A deceased hoarder, reconstituted through technology, recounts a difficult childhood as inhabitants of a virtual world struggle to reconcile materialistic tendencies. A scientist leads an effort to understand the passage of time, but the data is unreliable. The question remains, what happens to our things after we are gone?
In this video, materialism, emotional presence and the adaptive nature of human beings are broadly considered through the lens of time. A variety of time-based materials are collected (including home movies, internet videos, Sci-fi seventies films, and a photographed archive of objects) and collaged, revealing the filmmaker’s own hoarding tendencies. YouTube genres are parsed, including “haul” videos (where contributors display the results of a shopping spree) and unboxing videos (where a new purchase is unwrapped), and the results suggest not only how materialist tendencies have found a way to continue in the cresting virtual age but also how the need to own is often paired with the need to relate.

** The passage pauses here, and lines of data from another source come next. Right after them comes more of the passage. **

Formula; Space group; Case; Theory; Remark; Result
IrAl; Pm-3m; (210) surface, outer planes as cut: Al/Ir/Al/Ir at depths of 0.0/0.7/1.3/2.0 Å; r²SCAN+rVV10//rev-vdW-DF2; not checked against measurements; work function 4.2 eV
a-InGaZnO (In:Ga:Zn = 2:1:1); -; "Zn atom (bonded to 3 O and 1 H; to 5 O without the defect; 1.88 Å from the defect) at an O vacancy holding two H (charge 0; as two H on metals; the missing O was bonded to 2 Ga and 1 Zn; nearest metals Ga at 1.9 Å, Zn at 1.9 Å, Ga at 2.2 Å, Ga at 2.8 Å and In at 3.6 Å)"; r2SCAN meta-GGA; "such values missed their lab check; a learned potential made the glass; includes a lasting rearrangement of the glass; the sign means little, as η is near 1"; "⁶⁷Zn quadrupolar coupling constant C_Q 32.6 MHz; η (EFG) 1"
BH2/Mo(110) adsorption system; -; -; RPBE//rev-vdW-DF2; the same calculation in rev-vdW-DF2 missed its lab check; ΔE_f [BH3(g)/H2(g) reference] -2.05 eV
amorphous TiO2 with 4.1×10¹⁴ OH/cm²; -; butylphosphonic acid adsorbed, A = 1.46 nm² per cell; optB88-vdW//r²SCAN+rVV10; "not checked against measurements; one patch of a glass that a learned potential made"; molecular E_ads, negative for exothermic adsorption -2.23 eV
1T-HfS2; P-3m1; F on S's site; r²SCAN+rVV10 with HSE06 band edges; "a further charge may be stable; this method missed its lab check"; "max. stable charge state q 1 e; lowest stable net charge 0.00 e"
HZO; Pc; platinum at the hafnium position (PtHf), spin magnetic moments of 1 and 0 μB in charge states -1 and -2, respectively, metastable in charge state -1; DD-r²SCAN; "the host also self-traps holes; such values missed their lab check"; "vertical optical emission energy, defect to valence band, charge -2 before capture 1.34 eV; vertical excitation energy from the VBM to the defect level, initial charge state -1 3.77 eV"
the reaction Ru(C2H5)Cp(CO)2* + O* → Ru(C2H4)Cp(CO)2* + OH* on Ru(10-15); -; -; rev-vdW-DF2; this method missed its lab check; reaction barrier referenced to the separately adsorbed reactants 2.08 eV
a-SiO2 surface at a coverage of 4.1 OH/nm²; -; "band of the wag of CH2 bonded to C and N (mixed with the umbrella of CH3 bonded to C; 3 modes per cell) at the reacting site after the step O-H* + Hf(NEtMe)4 → O-Hf(NEtMe)3* + HNEtMe, in-plane cell area of 1.5 nm²"; r²SCAN+rVV10; "not checked against measurements; one small patch, and a learned potential made the glass; the product may have lower forms"; per-cell infrared absorption intensity for light polarized normal to the surface 9.8 km/mol
gas-phase dissociation HfCp(OMe)2⁻ → HfCp(OMe) + OCH3⁻; -; -; ωB97M-V//ωB97X-D3(BJ); "not checked against measurements; spin-contaminated; more diffuse functions might bind the anion more; the ion is at best metastable"; ΔE of dissociation at 0 K 3.42 eV
pristine W(110); -; "tetrakis(dimethylamido)hafnium adsorbed on a full inhibitor layer of 1,2-ethanedithiol (bound by ethanedithiol → C2H4* + 2 S* + H2; 2.0 per nm²), A = 1.48 nm² per cell"; r²SCAN+rVV10; the inhibitors move aside, over an unknown barrier; "d_min(Hf_molecule–S_inhibitor) 3.00 Å; h(Hf) of the precursor above the uppermost heavy atom of the unperturbed layer 2.8 Å; net Bader charge of the adsorbed molecule 0.13 e"
wurtzite GaN with Sc on 50% of the cation sites; -; (0001) film at +2% biaxial strain, one quasi-random Ga24Sc24N48 cell, uniform polarization reversal through the layered hexagonal structure; r2SCAN meta-GGA; "the same calculation in r2SCAN+rVV10 missed its lab check; real films switch at far lower fields"; "intrinsic coercive field for forward switching, from the steepest slope of the energy path 11.2 MV/cm; intrinsic switching field from the maximum slope of the energy path, backward 11.0 MV/cm"
Y- and F-doped o-ZrO2 (Pca2₁), Y on 3.12% of cation sites and F on 1.56% of anion sites; -; stress-free, Zr31YO63F SQS supercell, one configuration; HSE06 hybrid DFT; not checked against measurements; "lattice constant a 5.276 Å; b-axis lattice constant 5.066 Å; c-axis lattice parameter 5.096 Å"
amorphous In-Ga-Zn oxide (In:Ga:Zn = 2:1:3); -; "In atom (bonded to 5 O; to 6 O without the defect; 2.44 Å from the defect) at an O vacancy holding one H (charge +1; as H on metal; the missing O was bonded to 2 In and 2 Zn; nearest metals In at 1.9 Å, Zn at 1.9 Å, In at 2.4 Å, Zn at 2.4 Å and Zn at 3.7 Å)"; HSE06 on r²SCAN geometries; "such values missed their lab check, which had only other elements; a learned potential made the glass"; C_Q (e²qQ/h) of ¹¹⁵In -144 MHz
otherwise hydrogen-terminated Si(110) surface; -; reaction SiHCl3(g) → SiHCl2* + Cl* (dissociative adsorption) at two bonded surface atoms (bare Si and bare Si), A = 1.25 nm² per surface cell; transition-state theory on HSE06-D3(BJ)//r²SCAN+rVV10 with a ωB97M-V cluster correction; r2SCAN+rVV10 missed its lab check on barriers; "log10 r (r in s⁻¹ per free site), from the gas phase at 1 Torr and 400 °C 2.3; log10 r (r in s⁻¹ per free site), from the gas phase at 1 Torr and 600 °C 2.1; log10 r (r in s⁻¹ per free site), from the gas phase at 1 Torr and 800 °C 2.0; log10 r (r in s⁻¹ per free site), from the gas phase at 1 Torr and 1000 °C 1.9; log10 k (s⁻¹) for barrier crossing from the adsorbed state, 400 °C 10.0; log10 k (s⁻¹) for barrier crossing from the adsorbed state, 600 °C 10.4"
hydrogenated amorphous carbon (a-C:H) with 36% H (modelled as C96H54); -; one triplet O2 molecule, at one cell's bottleneck, in a ring of 23 C atoms, centred 1.54 Å from the nearest atom of the undisturbed glass, closest contact O to H 2.02 Å, at the transition state; r²SCAN+rVV10; "the glass is a bond-switching model; the search can miss sites where the gas takes an electron or reacts; the top is approximate, as no saddle converged"; "net AIM charge on the molecule -0.23 e; fraction of the free-molecule spin retained on the molecule 0.87; intramolecular bond length 1.246 Å; Δr_max of the host atoms 0.69 Å; strain energy E_strain of the host glass 0.62 eV"
Cl at an interstitial site in amorphous In-Ga-Zn oxide (In:Ga:Zn = 5:1:6 at. ratio); -; at a site where it rests at charge -1 as a chloride ion, with Cl bonded to Zn at 2.32 Å, In at 2.52 Å, Zn at 2.60 Å, Zn at 2.79 Å, Fermi level at the conduction band minimum, against ½Cl2; DD-PBE0; "a learned potential made the glass; not checked against measurements; one site in one model"; formation energy of the defect in the -1 charge state -0.95 eV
Pt2Ni4Al9 in R3 by GAM -> V/N 15 Å³/atom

First-principles data

compound  system  theory  remark  result
amorphous Si0.449C0.551:H (31 at.% H, 2.325 g/cc)  -  r2SCAN+rVV10  a learned potential made the glass; this method failed its lab check; its conductivities tend to be low  κ_AF(100 K) 0.397 W m⁻¹ K⁻¹; κ_AF(150 K) 0.622 W m⁻¹ K⁻¹; κ_AF(200 K) 0.786 W m⁻¹ K⁻¹; κ_AF(250 K) 0.905 W m⁻¹ K⁻¹; κ_AF(400 K) 1.11 W m⁻¹ K⁻¹; κ_AF(500 K) 1.17 W m⁻¹ K⁻¹
amorphous Se-Ge-Sn (26 at.% Ge and 5 at.% Sn, balance Se)  -  r2SCAN+rVV10  a learned potential made the glass  mass per unit volume 4.33 g/cm^3
amorphous Co-B-C (19 at.% B and 7 at.% C, balance Co)  -  r²SCAN  a learned potential made the glass  harmonic c_V at 500 K 0.501 J/(g K); harmonic c_V at 600 K 0.512 J/(g K)
amorphous Ga2O3  Si substitutional on Ga, site-to-site average  HSE  this method failed its lab check; a learned potential made the glass; only 3 of 6 sites gave a value; often metastable  (1+/1-) charge transition level above the VBM 4.53 eV; (1+/1-) charge transition level below the CBM -0.79 eV
amorphous hafnium lead silicon oxide (Hf0.83Pb0.12Si0.05O1.88)  -  r2SCAN+rVV10  a learned potential made the glass  harmonic c_V at 100 K 0.120 J/(g K); harmonic c_V at 150 K 0.173 J/(g K); harmonic c_V at 200 K 0.214 J/(g K); harmonic c_V at 250 K 0.245 J/(g K); harmonic c_V at 300 K 0.268 J/(g K); harmonic c_V at 400 K 0.298 J/(g K)
amorphous Si84Al10B6 oxide  -  r2SCAN+rVV10  a learned potential made the glass  mass per unit volume 2.24 g/cm^3
amorphous Al2HfO5  Ir substitutional on Al, site-averaged, E_F at VBM, μ from fcc Ir and fcc Al  r²SCAN  the same calculation in HSE06 failed its lab check; a learned potential made the glass  formation energy of the defect with charge +2 6.03 eV; formation energy of the defect with charge +1 6.73 eV; formation energy of the defect with charge 0 8.19 eV; formation energy of the defect with charge -1 10.73 eV; formation energy of the defect with charge -2 13.68 eV
amorphous Zr65N35  -  r²SCAN  a learned potential made the glass; some cells are partly ordered; not converged  thermopower at 300 K -0.8 μV/K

Calculated properties

Rh4ZnGe2 (space group P4/mmm), neutral Rh vacancy, 28-atom cell / DFT (PBEsol) / density of states within about 0.4 eV of the Fermi level: 0.369 states/eV per atom
D022 VPt3 (space group I4/mmm), iron at the vanadium position (Fe_V), 1 out of 9 / DFT (PBEsol) / density of states within about 0.4 eV of the Fermi level: 0.981 states/eV per atom / spin polarisation near the Fermi level: 7.64 % / net spin moment of the cell: 6.212 μB / largest spin moment on one atom: 3.178 μB
CaCuZnAl (space group R3m), neutral Ca-on-Al antisite, 32-atom cell / DFT (PBEsol) / density of states within about 0.4 eV of the Fermi level: 0.443 states/eV per atom
FeCoPd6 (space group P4/mmm), iridium at the cobalt position (Ir_Co), 1 out of 4 / r2SCAN meta-GGA / density of states within about 0.4 eV of the Fermi level: 0.837 states/eV per atom / spin polarisation near the Fermi level: -46.00 % / net spin moment of the cell: 29.37 μB / largest spin moment on one atom: 3.535 μB
Cu7Al (space group Fm-3m), zinc at the aluminum position (Zn_Al), 1 out of 4 / r2SCAN meta-GGA / density of states within about 0.4 eV of the Fermi level: 0.278 states/eV per atom
Mg2Au2Ag (space group P4/mbm), neutral Au vacancy, 30-atom cell / DFT-LDA / density of states within about 0.4 eV of the Fermi level: 0.313 states/eV per atom
La2CoPd3Ge4 (space group P4mm) / DFT-LDA / density of states within about 0.4 eV of the Fermi level: 0.669 states/eV per atom
Co6AgIrAl8 (space group Pm-3m) / DFT (PBEsol) / density of states within about 0.4 eV of the Fermi level: 0.509 states/eV per atom / spin polarisation near the Fermi level: 10.75 % / energy of mixing from Co3AgAl4 and Co3IrAl4 in the Im-3m structure: 3.699 meV/atom
CoCuAl2 (space group Fm-3m), lithium at the copper position (Li_Cu), 1 out of 8 / HSE06 hybrid DFT / density of states within about 0.4 eV of the Fermi level: 0.387 states/eV per atom
ZrTaC2 (space group P3m1), neutral zirconium vacancy (V_Zr) (site 3 of 3), 36 atoms/cell / HSEsol+SOC / density of states within about 0.4 eV of the Fermi level: 0.198 states/eV per atom
WAlO4 (space group Cmmm), silver at the tungsten position (Ag_W), 1 out of 4 / AM05 (remark: doubtful: a missing or small moment may come from starting with too little spin, or none) / density of states within about 0.4 eV of the Fermi level: 0.070 states/eV per atom
Y2CuNi3Ge4 (space group P-4m2), As substituting for Ge (site 2 of 3), 1 in 12 / DFT (PBEsol) / density of states within about 0.4 eV of the Fermi level: 0.463 states/eV per atom
Sr4Mg3 (space group P6/mmm), neutral strontium vacancy (V_Sr) (8-fold site), 42 atoms/cell / DFT (PBEsol) / density of states within about 0.4 eV of the Fermi level: 1.074 states/eV per atom
PtIn2 (space group Fm-3m), tin at the platinum position (Sn_Pt), with 25% tin / rSCAN / density of states within about 0.4 eV of the Fermi level: 0.304 states/eV per atom
Cr2NiB2 (space group P4/mbm), N substituting for B, 1 in 16 / HISS (remark: doubtful: the run may have ended in a false, metastable or unconverged electronic or spin state) / density of states within about 0.4 eV of the Fermi level: 0.354 states/eV per atom
PdCuZnAl (space group P4mm) / vdW-DF-cx / density of states within about 0.4 eV of the Fermi level: 0.273 states/eV per atom
Ti4NiGaN2 (space group P-6m2), cadmium at the gallium position (Cd_Ga), 1 out of 4 / DFT-LDA / density of states within about 0.4 eV of the Fermi level: 0.681 states/eV per atom
NiZnAs (space group F-43m), silver at the nickel position (Ag_Ni), 1 out of 8 / r2SCAN meta-GGA / density of states within about 0.4 eV of the Fermi level: 0.359 states/eV per atom
Zr6C5 (space group C2/m) / DFT (PBEsol) / density of states within about 0.4 eV of the Fermi level: 0.287 states/eV per atom
SrAuAs (space group P-6m2) / r2SCAN meta-GGA / density of states within about 0.4 eV of the Fermi level: 0.115 states/eV per atom
HfZr3MoC5 (space group R3m), fluorine at the carbon position (F_C) (site 3 of 5), 1 out of 15 / DFT (PBEsol) / density of states within about 0.4 eV of the Fermi level: 0.273 states/eV per atom
Ba2PtSi (space group Amm2), strontium at the barium position (Sr_Ba) (next to 6 Ba, 3 Pt and 4 Si), 1 out of 16 / DFT (PBEsol) / density of states within about 0.4 eV of the Fermi level: 0.633 states/eV per atom
RaPtBiO6 (space group P312), neutral oxygen vacancy (V_O), 27 atoms/cell / r2SCAN meta-GGA / density of states within about 0.4 eV of the Fermi level: 0.526 states/eV per atom
tavorite LiPVO4F, tin at the phosphorus position (Sn_P), 1 out of 4 / DFT (PBEsol) / density of states within about 0.4 eV of the Fermi level: 0.328 states/eV per atom / spin polarisation near the Fermi level: 99.90 % / net spin moment of the cell: 7 μB / largest spin moment on one atom: 1.467 μB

First-principles data

crystal & space group & system & theory & remark & result \\
\hline
Ge(SiH$_3$)(OH)$_2$-SiH$_3$ + HO$_2$⁻ reaction in aqueous solution (Ge–Si bond oxidation, SiGe cluster model) & - & 1 further explicit water, etchant at 1 mol/L, multistep oxidation & PBE0-D3(BJ)/SMD//B3LYP-D4 & this method missed its lab check; no saddle was found, so a constrained structure stands in for it; with so few waters the separated reactants lie too high, so the etchant seems too reactive & Gibbs free energy of TS2 (Ge–Si bond cleavage) relative to the separated reactants at 25 °C 6.3 kJ/mol \\
amorphous SiO$_2$ with 4.1 OH per 100 Å² of surface & - & reaction O-[C6H15Si]* + HfCl4 → O-HfCl3* + [C6H15Si]Cl at a full inhibitor layer of butyl(dimethylamino)dimethylsilane (bound by SiMe2(nBu)(NMe2) + H* → SiC6H15* + C2H7N; 2.1 per nm²), less one molecule per cell,, 1.45 nm² supercell, gas pressure 10 Pa & transition-state theory on optB88-vdW//r2SCAN+rVV10 & not checked against measurements; one patch of a glass that a learned potential made; the slab has a lower form; with estimated vibrations & log10 of the first-order rate constant for reaction of the adsorbed species, in s⁻¹, at 250 °C -2.1 \\
the Σ39 (752)[-111] symmetric tilt grain boundary in CsCl-type RuAl & - & - & r2SCAN + Landauer transport & this method missed its lab check on pure metals' clean boundaries & resistance-area product 0.989 fΩ m²; mean electron reflectivity 57.5 %; conductance per area from the Landauer formula 0.5810 ×10¹⁵ S/m² \\
clean Cu(111) surface & - & reaction AlMe3 → C3H8Al* + H* (by C-H scission; AlMe3 = trimethylaluminium) at a full inhibitor layer of acetic acid (bound by AcOH → C2H3O2* + ½ H2; 6.7 per nm²), less one molecule per cell,, simulation cell cross-section 1.48 nm² & r2SCAN+rVV10 & the inhibitors move aside, over an unknown barrier & Bader partial charge on the reacting Cu atom in the transition-state structure 0.17 e; Bader partial charge on the reacting C atom in the transition-state structure -0.86 e; Bader partial charge on the reacting H atom in the transition-state structure -0.11 e \\
clean W(110) surface & - & reaction SiMe2(NMe2)2 → C6H17N2Si* + H* (by C-H scission; SiMe2(NMe2)2 = bis(dimethylamino)dimethylsilane), simulation cell cross-section 1.13 nm² & r2SCAN+rVV10 & - & Bader partial charge on the reacting W atom in the transition-state structure 0.18 e; Bader partial charge on the reacting C atom in the transition-state structure -1.03 e; Bader partial charge on the reacting H atom in the transition-state structure -0.14 e \\
isolated neutral Zn–Br diatomic system & - & lowest potential curve found, separated-atom asymptote set to zero & scalar-relativistic ωB97M-V & not checked against measurements & potential energy of interaction with the atoms 1.2 Å apart 44.03 eV; potential energy of interaction with the atoms 1.3 Å apart 27.95 eV; potential energy of interaction with the atoms 1.4 Å apart 17.40 eV; potential energy of interaction with the atoms 1.5 Å apart 10.42 eV; potential energy of interaction with the atoms 1.6 Å apart 5.809 eV; potential energy of interaction with the atoms 1.8 Å apart 0.845 eV \\
amorphous In-Zn-O with In:Zn = 2:1 & - & O atom (neighbours In at 2.08 Å (which has 6 O), In at 2.10 Å (5 O), In at 2.14 Å (5 O); 2.88 Å from the defect) at an O vacancy (charge 0; the missing O was bonded to 3 In; nearest metals In at 1.6 Å, In at 2.0 Å, In at 2.3 Å, In at 3.6 Å and In at 3.6 Å) & HSE06 ΔSCF on r2SCAN geometries & not checked against measurements; a learned potential made the glass; it may ionize in a larger cell & E$_B$(O 1s) − ⟨E$_B$(O 1s, defect-free film)⟩ -0.20 eV \\
perovskite modification of PrScO$_3$ & - & Pnma structure fully optimized at 0 GPa, pseudocubic axes chosen so that a ≤ b ≤ c & LDA & this method missed its lab check & unit-cell dimension a 3.962 Å; b-axis lattice constant 3.985 Å; cell length c 3.985 Å; V per formula unit 62.86 Å³ \\
gaseous ReCp(CO)2(N2) & - & - & PBE0-D3(BJ) & - & μ 4.43 D; HOMO level -6.40 eV; calculated H-L gap 5.58 eV; E$_{ZPE}$ 291.7 kJ/mol; standard entropy S° at 298 K 442 J/(mol K); harmonic vibrational frequency of the most intense IR band 2031 1/cm \\
single Cr atom on freestanding 1H-WSe$_2$ monolayer with two adjacent Se column vacancies (four Se atoms missing) & - & - & RPBE on r2SCAN+rVV10 geometries & not checked against measurements; assumes that the spin changes freely; leaving the opening costs more & E$_b$ for penetration through the sheet, from the landing site 1.04 eV \\
Ta & Im$\bar{3}$m, No. 229 & substrate-free layer, 1.17 nm thick, parallel to the (110) plane, 5 ML, T = 300 K, I ∥ [001] & PBEsol + non-self-consistent spin-orbit coupling on rescaled r2SCAN geometries & not checked against measurements & width-normalised ballistic conductance for a chemical potential shift of -0.2 eV 27.1 G₀/nm; width-normalised ballistic conductance for a chemical potential shift of -0.1 eV 25.1 G₀/nm; width-normalised ballistic conductance for a chemical potential shift of +0.1 eV 23.1 G₀/nm; width-normalised ballistic conductance for a chemical potential shift of +0.2 eV 22.4 G₀/nm \\
clean Ru(0001) surface & - & reaction MoCl5 → MoCl5* (between the inhibitors) at a full inhibitor layer of ethanol (bound by EtOH → C2H5O* + ½ H2; 5.7 per nm²), simulation cell cross-section 1.57 nm² & r2SCAN+rVV10 & not checked against measurements; the adsorbed precursor is ionized, so this holds only at about one per cell; the inhibitors move aside, over an unknown barrier; the top may be a constrained point on the way into the layer & activation barrier relative to the adsorbed state 0.22 eV \\
hydrolytic Si–N scission by the acid H$_3$O⁺(aq) in a Si(NHSiH$_3$)(OH)$_2$-NHSiH$_3$ cluster representing silicon nitride & - & plus 3 explicit H2O, etchant conc. 1 M, proceeding associatively & r2SCAN-D4/SMD//B3LYP-D4 & this method missed its lab check & ΔG$_{RC}$ relative to isolated reactants (T = 25 °C) 18.5 kJ/mol; first transition-state free energy referenced to the reactants at infinite separation (silicon–oxygen bond formation, 25 °C) 43.9 kJ/mol; Gibbs free energy of the first intermediate (adduct) relative to the separated reactants at 25 °C 29.2 kJ/mol; free energy of intermediate 2 (an adduct) with respect to the isolated reactants at 25 °C 37.4 kJ/mol; Int3 adduct free energy vs. free reactants (25 °C) -5.8 kJ/mol; ΔG(separated reactants → product complex) at 25 °C -31.0 kJ/mol \\
dangling bond on an O atom bonded to two Hf, near the interface between amorphous HfO$_2$ and 1L WSe$_2$ & - & 1.5 Å into the amorphous HfO2 from interface 1, total charge 0, reaction: O-H + H′2 → O-H′ + HH′ & HISS & one path at one site in one model; not checked against measurements & E$_{TS}$ − E$_{IS}$ 2.07 eV; reverse energy barrier 1.99 eV; ΔE$_{rxn}$ 0.08 eV \\
Si-O bond hydrolysis (Ti silicate cluster: Si(OH)$_3$-OTi(OH)$_3$, acid: H$_3$O⁺, solvent: water) & - & plus 3 explicit H2O, etchant conc. 1 M, proceeding associatively & ωB97M-V/SMD//B3LYP-D4 & this method missed its lab check; includes the metal's uptake of water; the metal may hold too few waters; forms with a further bridge, which can be much lower, were left out & E$_{el}$(reactant complex) − E$_{el}$(separated reactants) -59.7 kJ/mol; E$_{el}$(TS1, Si-O formation) − E$_{el}$(separated reactants) -19.5 kJ/mol; electronic energy of adduct IM1 with respect to the separated reactants -40.4 kJ/mol; electronic energy ΔE of the second TS (transfer of H) measured from the separated reactants -18.1 kJ/mol; ΔE$_{el}$(separated reactants → adduct IM2) -32.8 kJ/mol; electronic energy of TS3 (Si-O bond cleavage) relative to the separated reactants -26.9 kJ/mol \\
aqueous cleavage of the Hf-O bond of Hf(OH)3-OTi(OH)3 (a cluster model of doped or mixed HfO2) by F⁻ & - & alternative path (not the lowest found) with the incoming ligand adding to the metal first, 3 extra explicit waters, 1 M etchant & ωB97M-V/SMD//B3LYP-D4 & this method missed its lab check; the metal has fewer neighbors than in many solids, so may react far more easily than its film; the metal may hold too few waters; ωB97M-V's barriers on metals are below measured ones; forms with a further bridge, which can be much lower, were left out & overall free-energy barrier ΔG‡ (25 °C, largest climb from the reactants or any earlier minimum) 66.7 kJ/mol \\
monoclinic HfO2 & P21/c & vacancy of O next to a vacancy of O, charge 0, on the O site with 4 Hf at 2.14 to 2.25 Å & r2SCAN & the vacancy's electrons may be shared out unevenly & O Bader charge (mean of 2 atoms, 3.6 Å from defect centre) -1.30 e; O Bader charge (mean of 2 atoms, 3.8 Å from defect centre) -1.37 e \\
Cl_O in low-density a-InGaZnO$_4$ (4.75 g/cm³) & - & O site originally coordinated by Ga (1.81 Å) and two In (2.05 and 2.21 Å) & DD-PBE0 & a learned potential made the glass; not checked against measurements; one site in one model; may include the glass's own relaxation; the ion has left its site, so it's more like an interstitial near a neutral vacancy & transition level ε(1+/1-) measured down from the CBM 0.81 eV \\
initially bare wurtzite ZnO(10$\bar{1}$0) slab with 6.0 adsorbed HBr per nm² & - & removal of one surface atom as H2O(g), 1.34 nm^2 surface supercell & HSE06//r2SCAN+rVV10 & not checked against measurements; a rebuilt layer, which a real surface needn't reach; an upper bound & ΔE$_{rem}$ (minimum over sites found, any ligands supplied by the surface) 0.96 eV \\
InSb & F$\bar{4}$3m, No. 216 & under uniaxial tension along [100], all other stress components relaxed & r2SCAN & - & transverse strain along [010] at 1% tensile strain -0.3 %; transverse strain along [010] at 2.5% tensile strain -0.8 %; transverse strain along [010] at 5% tensile strain -1.6 %; transverse strain along [010] at 7.5% tensile strain -2.3 %; transverse strain along [010] at 10% tensile strain -3.0 %; transverse strain along [010] at 12.5% tensile strain -3.5 % \\
the reaction CHOH* → CH* + OH* on Ir(111) precovered with 7.8 CH per nm² & - & 1.03 nm² cell & rev-vdW-DF2 & this method missed its lab check on clean surfaces' barriers & barrier height from the adsorbed reactant to the transition state 0.73 eV; E$_a$,rev (from separately adsorbed products) 0.73 eV; difference in gas-referenced transition-state energy between the covered and clean surfaces (covered − clean) 0.48 eV \\
bilayer of a-HfO$_2$ on top of a-Al$_2$O$_3$ & - & Al atom (bonded to 5 O at 1.82 to 1.97 Å; 1.6 Å from the defect's centre; 0.1 Å into the amorphous HfO2 from the interface) at an O vacancy (charge +1; spin moment 1 μB; 1.7 Å into the amorphous HfO2 from the interface) in a stack & r2SCAN ΔSCF on HSE06 geometries & atoms' shifts narrowly missed their lab check; one small model of the interface; the mean of any spin-split line; includes a wider rearrangement of the stack; the carrier is trapped on other atoms nearby; the frozen core made Al's shifts 12% off in test molecules; the band offset between the layers probably has the wrong sign & core-level shift (CLS) of Al 2p from its mean binding energy inside the pristine (defect-free) amorphous Al$_2$O$_3$ 0.45 eV \\
Mo & Im-3m & step along [001] on the (110) surface, unreconstructed, one layer high, from the vicinal (210) surface with terraces 6.6 Å wide & PBEsol & the same calculation in r2SCAN+rVV10 missed its lab check & step energy per repeat unit along the edge 690 meV; formation energy per unit length of step edge 220.5 meV/Å \\
PtYGe & Pnma, No. 62 & r²SCAN geometry, b < a < c setting & HSE06 + Boltzmann transport with a constant mean free path & not checked against measurements & transverse orbital magnetoresistance ratio averaged over three axes for field times mean free path of 100 T nm 2.3 %; transverse orbital magnetoresistance ratio averaged over three axes for field times mean free path of 1000 T nm 48 %; longitudinal orbital magnetoresistance Δρ/ρ at Bℓ = 100 T nm, averaged over three axes 1.4 %; longitudinal orbital magnetoresistance Δρ/ρ at Bℓ = 1000 T nm, averaged over three axes 25 % \\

The present world is packed with objects that evidence human productivity, yet the desire to possess things remains somewhat mysterious. Lifeless objects become imbued with emotional significance, and possessions linked with personal identities, even as these objects bear a cool and distant witness to human struggles. The rapidly arriving future portends an intangible new world of virtual experience. How will we relate our materialist tendencies in this new world of immateriality?